[ASSIGNED TASK] According to the forum thread on pulsar searches and coding, in what language is all of the coding part being written?

[DOCUMENT SEGMENT]
--
Creative coders use backward thinking techniques as a strategy.

Raistlin

QuoteHi Raistlin,

Did you ever get around to finding those pulsars?

Hail master rrr314159/Siekmanski, Nope did'nt find those pulsars yet (dreamy look), but I'am on my way...

Writing a paper on a High Performance / High Throughput Computing Hybrid grid that may be
able to implement  FFT searches in parallel for the use of binary star pulsar searches and much more...
Still knocking it out though so don't hold you're breath just yet.... takes forever - thesis writing part that is.
Coding part - well on its way - all in >ASM<

Hope you're all still doing well, miss chatting with you (mayhap I'll drop you a PM so you can do some beta testing ??) :bgrin:

Raistlin


Are you pondering what I'm pondering? It's time to take over the world ! - let's use ASSEMBLY...

rrr314159

@Siekmanski,

You've got the right idea, comment almost every line. When coding, comments seem superfluous (it's all so obvious), but later on I regret leaving them out.

@raistlin,

No doubt there are a lot of pulsars out there waiting to be discovered. It's interesting that shortly after our 2015 FFT thread, LIGO finally detected gravitational waves. That adds considerable legitimacy to Hulse & Taylor. Wouldn't be surprised if it gives a boost to pulsar research, looking for more examples like PSR B1913+16.

Good luck with your thesis! Finishing it will be one of the great moments of your life. Unfortunately health problems make me an unlikely beta tester these days, but I'm with you in spirit :-)

BTW, looks like you guys were right about Trump. I'm not happy with him. Still, better than Hillary
I am NaN ;)
--
[SUPPLIED ENTRIES]
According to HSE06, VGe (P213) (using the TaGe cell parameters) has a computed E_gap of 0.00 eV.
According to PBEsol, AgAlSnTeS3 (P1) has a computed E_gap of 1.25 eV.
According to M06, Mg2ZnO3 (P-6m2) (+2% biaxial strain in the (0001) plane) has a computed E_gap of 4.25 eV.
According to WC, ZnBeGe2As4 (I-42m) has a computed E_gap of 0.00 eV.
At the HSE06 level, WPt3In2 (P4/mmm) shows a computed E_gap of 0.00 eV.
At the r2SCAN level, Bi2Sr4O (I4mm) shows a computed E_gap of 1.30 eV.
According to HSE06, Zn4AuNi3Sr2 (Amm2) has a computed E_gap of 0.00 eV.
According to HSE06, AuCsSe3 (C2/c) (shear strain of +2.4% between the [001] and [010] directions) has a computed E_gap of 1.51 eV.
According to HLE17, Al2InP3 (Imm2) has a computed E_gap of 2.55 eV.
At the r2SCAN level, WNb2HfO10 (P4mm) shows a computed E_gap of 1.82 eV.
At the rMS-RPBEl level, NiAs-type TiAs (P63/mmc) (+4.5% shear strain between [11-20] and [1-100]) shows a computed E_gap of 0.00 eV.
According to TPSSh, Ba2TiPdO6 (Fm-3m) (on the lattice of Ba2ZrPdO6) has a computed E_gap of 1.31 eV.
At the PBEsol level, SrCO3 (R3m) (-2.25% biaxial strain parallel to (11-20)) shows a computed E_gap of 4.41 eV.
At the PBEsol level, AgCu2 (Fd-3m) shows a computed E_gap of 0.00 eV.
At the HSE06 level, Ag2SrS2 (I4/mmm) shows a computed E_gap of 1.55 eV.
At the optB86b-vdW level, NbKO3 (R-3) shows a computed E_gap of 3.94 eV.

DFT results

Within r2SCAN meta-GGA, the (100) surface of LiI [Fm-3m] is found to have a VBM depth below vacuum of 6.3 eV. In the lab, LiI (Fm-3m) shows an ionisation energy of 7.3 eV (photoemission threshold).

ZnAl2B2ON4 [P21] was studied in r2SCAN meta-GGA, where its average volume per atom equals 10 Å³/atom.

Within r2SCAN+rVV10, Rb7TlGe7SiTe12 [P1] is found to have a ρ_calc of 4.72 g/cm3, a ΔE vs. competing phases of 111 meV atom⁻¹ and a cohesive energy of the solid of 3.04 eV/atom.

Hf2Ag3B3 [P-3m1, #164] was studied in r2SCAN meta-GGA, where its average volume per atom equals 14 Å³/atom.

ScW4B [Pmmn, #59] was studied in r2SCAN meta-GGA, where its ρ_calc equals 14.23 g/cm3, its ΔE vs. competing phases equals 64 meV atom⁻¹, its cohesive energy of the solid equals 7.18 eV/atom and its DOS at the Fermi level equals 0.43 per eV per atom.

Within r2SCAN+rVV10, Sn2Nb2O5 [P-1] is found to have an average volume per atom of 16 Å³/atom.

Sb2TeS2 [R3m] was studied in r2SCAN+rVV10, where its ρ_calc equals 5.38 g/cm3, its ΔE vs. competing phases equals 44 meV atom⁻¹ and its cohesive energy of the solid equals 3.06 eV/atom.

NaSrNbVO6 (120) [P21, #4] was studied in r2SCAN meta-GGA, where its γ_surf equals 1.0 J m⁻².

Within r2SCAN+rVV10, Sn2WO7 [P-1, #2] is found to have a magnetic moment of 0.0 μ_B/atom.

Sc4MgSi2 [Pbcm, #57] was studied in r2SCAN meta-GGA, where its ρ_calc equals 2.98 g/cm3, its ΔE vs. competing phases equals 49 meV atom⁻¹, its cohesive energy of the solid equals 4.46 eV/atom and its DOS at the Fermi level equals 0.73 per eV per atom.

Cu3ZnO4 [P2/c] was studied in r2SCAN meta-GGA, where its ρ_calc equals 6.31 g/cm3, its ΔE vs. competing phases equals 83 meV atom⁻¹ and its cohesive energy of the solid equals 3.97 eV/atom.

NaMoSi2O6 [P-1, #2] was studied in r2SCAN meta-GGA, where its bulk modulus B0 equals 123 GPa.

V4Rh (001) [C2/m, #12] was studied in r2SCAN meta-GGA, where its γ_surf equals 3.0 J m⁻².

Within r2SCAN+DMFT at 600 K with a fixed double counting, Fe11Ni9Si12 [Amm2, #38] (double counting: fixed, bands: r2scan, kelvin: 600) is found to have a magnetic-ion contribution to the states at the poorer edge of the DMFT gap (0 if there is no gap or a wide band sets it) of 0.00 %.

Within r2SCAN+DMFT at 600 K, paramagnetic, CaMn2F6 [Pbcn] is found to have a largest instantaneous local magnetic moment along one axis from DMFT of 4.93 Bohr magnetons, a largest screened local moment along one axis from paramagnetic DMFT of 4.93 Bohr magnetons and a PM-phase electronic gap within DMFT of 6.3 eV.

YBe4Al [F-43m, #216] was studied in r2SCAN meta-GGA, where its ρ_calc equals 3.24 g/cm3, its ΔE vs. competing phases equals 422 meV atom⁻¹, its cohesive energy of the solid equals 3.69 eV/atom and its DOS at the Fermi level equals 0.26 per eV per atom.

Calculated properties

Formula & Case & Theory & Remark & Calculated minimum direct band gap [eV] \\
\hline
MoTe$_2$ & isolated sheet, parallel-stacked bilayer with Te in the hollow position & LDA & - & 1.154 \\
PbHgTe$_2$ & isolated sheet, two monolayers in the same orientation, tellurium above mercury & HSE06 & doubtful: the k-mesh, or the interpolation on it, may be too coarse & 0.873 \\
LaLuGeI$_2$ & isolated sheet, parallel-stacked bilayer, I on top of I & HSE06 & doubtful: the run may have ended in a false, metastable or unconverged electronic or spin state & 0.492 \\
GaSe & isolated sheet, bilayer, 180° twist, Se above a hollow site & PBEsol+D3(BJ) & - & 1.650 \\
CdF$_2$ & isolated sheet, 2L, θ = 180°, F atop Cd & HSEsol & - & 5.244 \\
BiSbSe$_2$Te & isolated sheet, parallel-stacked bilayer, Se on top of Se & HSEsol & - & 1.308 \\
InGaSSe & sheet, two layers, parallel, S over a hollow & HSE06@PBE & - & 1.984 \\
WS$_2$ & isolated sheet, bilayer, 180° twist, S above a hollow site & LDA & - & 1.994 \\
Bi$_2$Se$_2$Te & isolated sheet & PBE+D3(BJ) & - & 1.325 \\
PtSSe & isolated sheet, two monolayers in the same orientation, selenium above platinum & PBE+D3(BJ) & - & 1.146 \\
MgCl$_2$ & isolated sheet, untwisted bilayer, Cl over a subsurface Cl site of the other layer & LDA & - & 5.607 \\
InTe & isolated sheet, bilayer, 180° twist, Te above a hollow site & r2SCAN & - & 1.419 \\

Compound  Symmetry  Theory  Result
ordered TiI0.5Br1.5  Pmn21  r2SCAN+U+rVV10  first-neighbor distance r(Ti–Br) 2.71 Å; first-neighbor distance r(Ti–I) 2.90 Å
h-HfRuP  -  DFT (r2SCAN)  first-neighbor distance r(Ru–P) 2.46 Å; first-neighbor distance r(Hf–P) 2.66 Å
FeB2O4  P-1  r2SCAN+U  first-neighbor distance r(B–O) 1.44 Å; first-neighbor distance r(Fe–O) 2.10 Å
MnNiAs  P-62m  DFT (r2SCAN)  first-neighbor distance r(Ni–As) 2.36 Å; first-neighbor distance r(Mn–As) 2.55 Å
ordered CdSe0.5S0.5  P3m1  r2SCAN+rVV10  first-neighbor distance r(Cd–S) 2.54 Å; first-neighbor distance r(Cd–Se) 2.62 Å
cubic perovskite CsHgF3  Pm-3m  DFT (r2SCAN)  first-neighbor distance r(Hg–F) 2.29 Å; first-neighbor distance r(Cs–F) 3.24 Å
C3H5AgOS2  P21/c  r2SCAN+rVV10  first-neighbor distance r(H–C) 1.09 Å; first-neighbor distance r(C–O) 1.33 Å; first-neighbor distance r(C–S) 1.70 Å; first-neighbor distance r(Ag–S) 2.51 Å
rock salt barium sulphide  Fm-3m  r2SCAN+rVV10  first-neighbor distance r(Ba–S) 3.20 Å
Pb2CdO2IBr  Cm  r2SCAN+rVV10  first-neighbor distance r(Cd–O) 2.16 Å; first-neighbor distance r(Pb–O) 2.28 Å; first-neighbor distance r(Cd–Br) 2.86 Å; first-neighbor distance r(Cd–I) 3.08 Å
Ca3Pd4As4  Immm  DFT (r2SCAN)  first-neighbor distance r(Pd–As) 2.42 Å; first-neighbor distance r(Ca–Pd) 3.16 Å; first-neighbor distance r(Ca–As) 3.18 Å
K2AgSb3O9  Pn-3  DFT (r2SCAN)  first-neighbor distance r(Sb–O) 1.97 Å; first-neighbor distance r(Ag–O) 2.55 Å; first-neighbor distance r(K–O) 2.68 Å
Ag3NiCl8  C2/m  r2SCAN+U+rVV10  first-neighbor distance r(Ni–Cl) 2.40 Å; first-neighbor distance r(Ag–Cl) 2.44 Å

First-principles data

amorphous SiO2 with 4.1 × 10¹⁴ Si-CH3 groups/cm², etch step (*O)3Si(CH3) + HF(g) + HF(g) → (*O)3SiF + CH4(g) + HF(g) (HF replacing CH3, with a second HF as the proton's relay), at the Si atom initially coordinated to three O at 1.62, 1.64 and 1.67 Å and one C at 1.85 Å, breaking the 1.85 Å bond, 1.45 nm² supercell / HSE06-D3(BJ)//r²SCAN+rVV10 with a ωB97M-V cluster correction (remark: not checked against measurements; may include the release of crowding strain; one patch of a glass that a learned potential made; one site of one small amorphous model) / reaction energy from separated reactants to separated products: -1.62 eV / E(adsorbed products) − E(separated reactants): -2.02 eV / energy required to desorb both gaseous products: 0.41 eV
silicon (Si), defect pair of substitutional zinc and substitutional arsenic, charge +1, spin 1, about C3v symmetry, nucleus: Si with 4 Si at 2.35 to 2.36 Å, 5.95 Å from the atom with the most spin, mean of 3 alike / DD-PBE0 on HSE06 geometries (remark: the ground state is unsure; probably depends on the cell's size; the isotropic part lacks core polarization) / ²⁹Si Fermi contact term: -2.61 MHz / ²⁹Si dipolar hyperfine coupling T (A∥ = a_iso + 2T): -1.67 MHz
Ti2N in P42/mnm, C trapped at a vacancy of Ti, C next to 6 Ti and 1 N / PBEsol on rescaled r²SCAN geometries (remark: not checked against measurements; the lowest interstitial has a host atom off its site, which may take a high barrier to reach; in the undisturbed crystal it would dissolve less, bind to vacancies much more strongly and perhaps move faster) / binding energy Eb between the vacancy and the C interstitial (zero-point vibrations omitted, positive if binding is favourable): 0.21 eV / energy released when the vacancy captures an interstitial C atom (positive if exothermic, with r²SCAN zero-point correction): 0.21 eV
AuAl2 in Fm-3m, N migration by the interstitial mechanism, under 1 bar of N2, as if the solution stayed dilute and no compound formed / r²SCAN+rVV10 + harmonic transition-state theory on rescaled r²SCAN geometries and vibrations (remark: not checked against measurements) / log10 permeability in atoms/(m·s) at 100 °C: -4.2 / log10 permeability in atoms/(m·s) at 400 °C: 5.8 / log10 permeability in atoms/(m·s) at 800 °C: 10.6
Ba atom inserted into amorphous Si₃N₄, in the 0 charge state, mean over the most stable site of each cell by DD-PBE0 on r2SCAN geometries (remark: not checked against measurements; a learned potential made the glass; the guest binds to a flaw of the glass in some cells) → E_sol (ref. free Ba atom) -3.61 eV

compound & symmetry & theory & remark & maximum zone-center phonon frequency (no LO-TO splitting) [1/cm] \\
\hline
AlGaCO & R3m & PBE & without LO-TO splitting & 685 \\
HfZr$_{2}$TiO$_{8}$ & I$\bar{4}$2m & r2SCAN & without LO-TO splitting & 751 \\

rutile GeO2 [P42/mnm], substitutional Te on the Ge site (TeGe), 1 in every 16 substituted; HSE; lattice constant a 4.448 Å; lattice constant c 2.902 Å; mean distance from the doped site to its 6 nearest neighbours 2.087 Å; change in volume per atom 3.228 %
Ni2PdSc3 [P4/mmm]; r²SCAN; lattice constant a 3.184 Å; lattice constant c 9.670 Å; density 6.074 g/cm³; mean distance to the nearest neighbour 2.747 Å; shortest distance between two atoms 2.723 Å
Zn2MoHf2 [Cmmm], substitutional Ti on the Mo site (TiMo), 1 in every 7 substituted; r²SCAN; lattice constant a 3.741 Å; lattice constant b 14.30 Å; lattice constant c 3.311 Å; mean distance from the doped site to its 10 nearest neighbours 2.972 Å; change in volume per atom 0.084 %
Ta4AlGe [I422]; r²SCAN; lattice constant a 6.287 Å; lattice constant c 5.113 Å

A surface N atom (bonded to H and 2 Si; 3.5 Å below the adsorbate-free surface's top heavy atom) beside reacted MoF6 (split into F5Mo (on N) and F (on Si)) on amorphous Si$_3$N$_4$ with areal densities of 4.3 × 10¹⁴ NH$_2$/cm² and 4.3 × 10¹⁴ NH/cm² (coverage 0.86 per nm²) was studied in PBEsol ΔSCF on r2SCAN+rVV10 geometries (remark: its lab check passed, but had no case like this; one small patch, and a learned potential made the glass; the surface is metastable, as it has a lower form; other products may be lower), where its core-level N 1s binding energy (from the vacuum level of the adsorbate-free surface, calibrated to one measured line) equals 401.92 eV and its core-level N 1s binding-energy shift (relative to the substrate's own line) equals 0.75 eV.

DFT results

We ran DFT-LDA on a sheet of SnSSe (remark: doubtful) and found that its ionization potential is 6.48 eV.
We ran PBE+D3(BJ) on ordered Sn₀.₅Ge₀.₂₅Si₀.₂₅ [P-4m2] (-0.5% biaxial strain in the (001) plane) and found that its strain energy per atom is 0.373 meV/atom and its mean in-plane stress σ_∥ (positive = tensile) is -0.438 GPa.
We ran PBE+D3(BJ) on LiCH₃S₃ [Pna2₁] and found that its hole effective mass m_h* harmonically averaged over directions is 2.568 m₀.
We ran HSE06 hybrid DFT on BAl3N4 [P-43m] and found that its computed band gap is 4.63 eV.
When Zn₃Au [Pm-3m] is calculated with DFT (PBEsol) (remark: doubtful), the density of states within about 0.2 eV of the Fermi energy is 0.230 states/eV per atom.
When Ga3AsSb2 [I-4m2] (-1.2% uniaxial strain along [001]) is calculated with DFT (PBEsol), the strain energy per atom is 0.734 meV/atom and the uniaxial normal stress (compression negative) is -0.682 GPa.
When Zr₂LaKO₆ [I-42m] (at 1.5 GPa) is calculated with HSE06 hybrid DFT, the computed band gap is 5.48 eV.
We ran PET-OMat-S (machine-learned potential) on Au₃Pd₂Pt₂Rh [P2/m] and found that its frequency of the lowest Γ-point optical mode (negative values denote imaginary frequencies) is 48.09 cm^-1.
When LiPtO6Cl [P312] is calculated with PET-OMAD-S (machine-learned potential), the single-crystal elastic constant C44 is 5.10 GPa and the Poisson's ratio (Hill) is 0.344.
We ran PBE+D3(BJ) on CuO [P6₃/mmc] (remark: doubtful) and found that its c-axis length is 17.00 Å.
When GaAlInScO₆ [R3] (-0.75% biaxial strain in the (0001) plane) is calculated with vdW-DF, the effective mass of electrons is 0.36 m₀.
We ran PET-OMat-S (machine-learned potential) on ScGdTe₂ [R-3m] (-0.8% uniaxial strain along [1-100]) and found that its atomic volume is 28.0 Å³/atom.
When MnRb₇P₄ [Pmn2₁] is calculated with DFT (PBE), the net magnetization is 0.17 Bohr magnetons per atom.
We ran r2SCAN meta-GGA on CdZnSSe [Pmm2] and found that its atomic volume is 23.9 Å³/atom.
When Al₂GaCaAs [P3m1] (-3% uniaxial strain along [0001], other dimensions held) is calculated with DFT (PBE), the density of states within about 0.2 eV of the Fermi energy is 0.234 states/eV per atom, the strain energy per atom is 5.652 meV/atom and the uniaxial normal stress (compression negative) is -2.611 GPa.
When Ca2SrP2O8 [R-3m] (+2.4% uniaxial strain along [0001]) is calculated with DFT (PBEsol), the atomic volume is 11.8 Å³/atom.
--
[SOLUTION TO THE PROBLEM] ASM (assembly)